Twenty years after what he and his supporters say was a false confession, Daniel Villegas is free.
"I never thought this day would come. Thank God," Villegas said after being released on Tuesday, according to the El Paso Times.
The paper has more on how Villegas was put in prison nearly two decades ago:
Villegas was sentenced to life in prison in 1995 for the shooting deaths of teens Armando "Mando" Lazo and Robert England. He was 16 at the time of the killings and initially confessed to them, but since then he has claimed his confession was coerced by then-El Paso police Detective Al Marquez, who allegedly threatened Villegas.
Villegas was released on a $50,000 bond while a district attorney decides whether to pursue a new trial.
The Los Angeles Times reports that an appellate court vacated the conviction in December.
Villegas has said his confession was coerced by police who told him he would be raped in prison if he didn't admit to the crime.
His confession constituted much of the state's case against Villegas, "which did not match the facts of the case in numerous ways," the Times reports.

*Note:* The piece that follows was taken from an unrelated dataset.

{"formula": "NaCuSe", "sg": "P63/mmc", "xc": "HSE06 hybrid DFT", "calculated band gap E_g [eV]": 1.18}
{"formula": "monoclinic Li2MgI4", "sg": "P2/m", "xc": "GW (G₀W₀@r2SCAN)", "calculated band gap E_g [eV]": 4.38}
Simulation summary

Compound	Symmetry	Method	Volume [Å³/atom]
F7FePdTl2	Imma, #74	PBE+U	17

QuestForJustice.net, a site set up in support of Villegas, details some of the problems in the state's case:
This was a double murder that was completely lacking in any evidence. Four other minors confessed to the same crime. No murder weapon was ever found. No vehicle was ever identified. There was no description of a perpetrator from eyewitnesses. No forensic evidence was ever found that linked any possible perpetrator to the crime. Witness statements did not match. Physical evidence was nonexistent. The only proof was this particular confession from a boy who claimed he was coerced.
The site also points to a study that looked at 328 wrongful convictions in the U.S. and found that forty-four percent of juveniles provided a false confession, compared to 13 percent of adults.